**Requirement:** From the entries below, reproduce exactly the line containing "N 3.483 0.94 3.414", the line containing "N 0.813 3.525 5.952", and every line in between, with nothing added.

**Data to use:**

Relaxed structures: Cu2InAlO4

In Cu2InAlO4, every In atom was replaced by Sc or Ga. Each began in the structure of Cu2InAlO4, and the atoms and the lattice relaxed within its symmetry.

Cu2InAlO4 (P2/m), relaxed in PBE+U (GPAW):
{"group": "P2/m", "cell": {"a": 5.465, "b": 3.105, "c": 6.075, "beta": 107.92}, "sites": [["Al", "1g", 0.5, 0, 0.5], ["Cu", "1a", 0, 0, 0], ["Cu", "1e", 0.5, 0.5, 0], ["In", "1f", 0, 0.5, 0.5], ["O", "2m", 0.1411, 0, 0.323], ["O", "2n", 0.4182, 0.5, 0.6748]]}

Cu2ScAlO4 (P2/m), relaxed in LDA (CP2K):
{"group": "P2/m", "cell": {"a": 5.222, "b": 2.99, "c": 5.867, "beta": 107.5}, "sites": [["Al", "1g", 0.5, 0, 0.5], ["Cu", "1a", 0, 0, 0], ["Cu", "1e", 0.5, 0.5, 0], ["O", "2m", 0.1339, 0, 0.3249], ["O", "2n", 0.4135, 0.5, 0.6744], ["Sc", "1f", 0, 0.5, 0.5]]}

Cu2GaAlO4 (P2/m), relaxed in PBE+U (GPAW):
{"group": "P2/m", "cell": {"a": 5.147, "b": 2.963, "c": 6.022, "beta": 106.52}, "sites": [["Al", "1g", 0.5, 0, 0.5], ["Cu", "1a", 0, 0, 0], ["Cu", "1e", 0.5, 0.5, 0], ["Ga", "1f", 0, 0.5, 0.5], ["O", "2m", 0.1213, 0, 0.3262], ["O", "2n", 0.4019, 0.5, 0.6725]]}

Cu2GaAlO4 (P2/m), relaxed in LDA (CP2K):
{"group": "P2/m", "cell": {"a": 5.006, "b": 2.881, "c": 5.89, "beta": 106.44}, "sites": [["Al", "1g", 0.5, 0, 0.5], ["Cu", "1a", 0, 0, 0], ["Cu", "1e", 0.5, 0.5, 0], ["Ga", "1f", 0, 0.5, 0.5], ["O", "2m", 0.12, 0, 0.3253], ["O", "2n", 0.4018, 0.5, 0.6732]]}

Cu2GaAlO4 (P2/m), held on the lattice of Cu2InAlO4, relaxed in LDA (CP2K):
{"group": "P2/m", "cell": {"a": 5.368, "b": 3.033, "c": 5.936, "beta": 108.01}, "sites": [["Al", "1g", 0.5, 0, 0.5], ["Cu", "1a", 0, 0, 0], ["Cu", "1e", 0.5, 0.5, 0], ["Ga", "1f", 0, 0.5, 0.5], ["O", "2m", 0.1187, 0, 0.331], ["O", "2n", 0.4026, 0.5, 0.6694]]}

---

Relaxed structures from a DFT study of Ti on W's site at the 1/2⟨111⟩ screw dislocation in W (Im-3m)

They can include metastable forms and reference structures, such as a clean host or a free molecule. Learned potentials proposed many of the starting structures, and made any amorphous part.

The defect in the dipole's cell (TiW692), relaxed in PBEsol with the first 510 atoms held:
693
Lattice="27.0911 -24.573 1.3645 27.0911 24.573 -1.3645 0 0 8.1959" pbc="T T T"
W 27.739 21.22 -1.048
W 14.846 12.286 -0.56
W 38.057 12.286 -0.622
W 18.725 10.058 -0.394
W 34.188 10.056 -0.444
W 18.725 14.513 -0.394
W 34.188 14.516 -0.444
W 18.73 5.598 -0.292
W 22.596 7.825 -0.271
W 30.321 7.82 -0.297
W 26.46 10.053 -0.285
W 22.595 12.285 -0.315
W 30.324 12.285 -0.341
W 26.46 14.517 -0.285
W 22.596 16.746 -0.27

---

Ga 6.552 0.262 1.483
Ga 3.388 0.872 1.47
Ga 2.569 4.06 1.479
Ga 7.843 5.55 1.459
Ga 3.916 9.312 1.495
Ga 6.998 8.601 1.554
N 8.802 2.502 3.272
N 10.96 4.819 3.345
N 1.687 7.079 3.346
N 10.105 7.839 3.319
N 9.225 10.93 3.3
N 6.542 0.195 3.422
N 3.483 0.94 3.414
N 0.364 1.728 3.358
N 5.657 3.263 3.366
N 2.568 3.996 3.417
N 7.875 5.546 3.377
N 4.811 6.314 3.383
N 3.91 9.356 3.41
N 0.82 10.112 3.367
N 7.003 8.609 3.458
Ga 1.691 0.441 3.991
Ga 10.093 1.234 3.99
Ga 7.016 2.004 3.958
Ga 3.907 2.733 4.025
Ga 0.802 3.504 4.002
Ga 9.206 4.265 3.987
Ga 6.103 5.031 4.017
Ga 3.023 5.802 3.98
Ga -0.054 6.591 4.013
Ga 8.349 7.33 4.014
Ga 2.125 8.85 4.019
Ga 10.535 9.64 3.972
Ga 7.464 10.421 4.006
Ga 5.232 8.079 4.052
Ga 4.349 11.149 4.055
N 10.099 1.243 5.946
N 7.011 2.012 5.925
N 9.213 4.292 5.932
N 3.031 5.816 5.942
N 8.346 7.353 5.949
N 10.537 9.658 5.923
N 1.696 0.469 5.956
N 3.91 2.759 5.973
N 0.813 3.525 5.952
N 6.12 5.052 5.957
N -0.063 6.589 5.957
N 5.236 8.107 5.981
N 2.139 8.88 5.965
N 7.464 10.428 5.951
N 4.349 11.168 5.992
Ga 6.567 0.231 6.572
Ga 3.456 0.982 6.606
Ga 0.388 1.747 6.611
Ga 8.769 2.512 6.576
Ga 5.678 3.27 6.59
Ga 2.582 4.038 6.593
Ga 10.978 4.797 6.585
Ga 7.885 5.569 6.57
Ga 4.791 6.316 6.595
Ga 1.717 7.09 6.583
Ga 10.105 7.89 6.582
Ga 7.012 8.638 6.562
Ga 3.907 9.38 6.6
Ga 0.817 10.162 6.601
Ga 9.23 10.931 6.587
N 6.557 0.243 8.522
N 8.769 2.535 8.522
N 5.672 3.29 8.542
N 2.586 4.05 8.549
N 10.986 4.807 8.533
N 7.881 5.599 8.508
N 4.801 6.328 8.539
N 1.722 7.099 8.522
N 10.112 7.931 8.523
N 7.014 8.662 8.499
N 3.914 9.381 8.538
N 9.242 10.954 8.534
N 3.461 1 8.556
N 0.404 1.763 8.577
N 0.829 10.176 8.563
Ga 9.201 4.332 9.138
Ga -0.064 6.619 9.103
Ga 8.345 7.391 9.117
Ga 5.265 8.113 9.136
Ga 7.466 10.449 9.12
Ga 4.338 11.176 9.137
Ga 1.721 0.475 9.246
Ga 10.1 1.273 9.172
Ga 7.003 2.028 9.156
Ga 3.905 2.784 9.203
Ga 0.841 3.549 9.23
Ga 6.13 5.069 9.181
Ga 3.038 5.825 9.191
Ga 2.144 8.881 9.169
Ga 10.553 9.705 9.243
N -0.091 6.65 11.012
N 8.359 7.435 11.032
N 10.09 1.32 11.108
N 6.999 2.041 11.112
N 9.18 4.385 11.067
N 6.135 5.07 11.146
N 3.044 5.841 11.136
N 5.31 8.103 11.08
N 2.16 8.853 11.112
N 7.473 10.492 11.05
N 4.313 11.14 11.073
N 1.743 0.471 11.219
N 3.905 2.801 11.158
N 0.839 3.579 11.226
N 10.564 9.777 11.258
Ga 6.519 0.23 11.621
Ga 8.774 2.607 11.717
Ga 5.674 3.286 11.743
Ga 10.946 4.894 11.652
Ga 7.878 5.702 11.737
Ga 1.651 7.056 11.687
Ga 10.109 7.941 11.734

**Exercise response:**
N 3.483 0.94 3.414
N 0.364 1.728 3.358
N 5.657 3.263 3.366
N 2.568 3.996 3.417
N 7.875 5.546 3.377
N 4.811 6.314 3.383
N 3.91 9.356 3.41
N 0.82 10.112 3.367
N 7.003 8.609 3.458
Ga 1.691 0.441 3.991
Ga 10.093 1.234 3.99
Ga 7.016 2.004 3.958
Ga 3.907 2.733 4.025
Ga 0.802 3.504 4.002
Ga 9.206 4.265 3.987
Ga 6.103 5.031 4.017
Ga 3.023 5.802 3.98
Ga -0.054 6.591 4.013
Ga 8.349 7.33 4.014
Ga 2.125 8.85 4.019
Ga 10.535 9.64 3.972
Ga 7.464 10.421 4.006
Ga 5.232 8.079 4.052
Ga 4.349 11.149 4.055
N 10.099 1.243 5.946
N 7.011 2.012 5.925
N 9.213 4.292 5.932
N 3.031 5.816 5.942
N 8.346 7.353 5.949
N 10.537 9.658 5.923
N 1.696 0.469 5.956
N 3.91 2.759 5.973
N 0.813 3.525 5.952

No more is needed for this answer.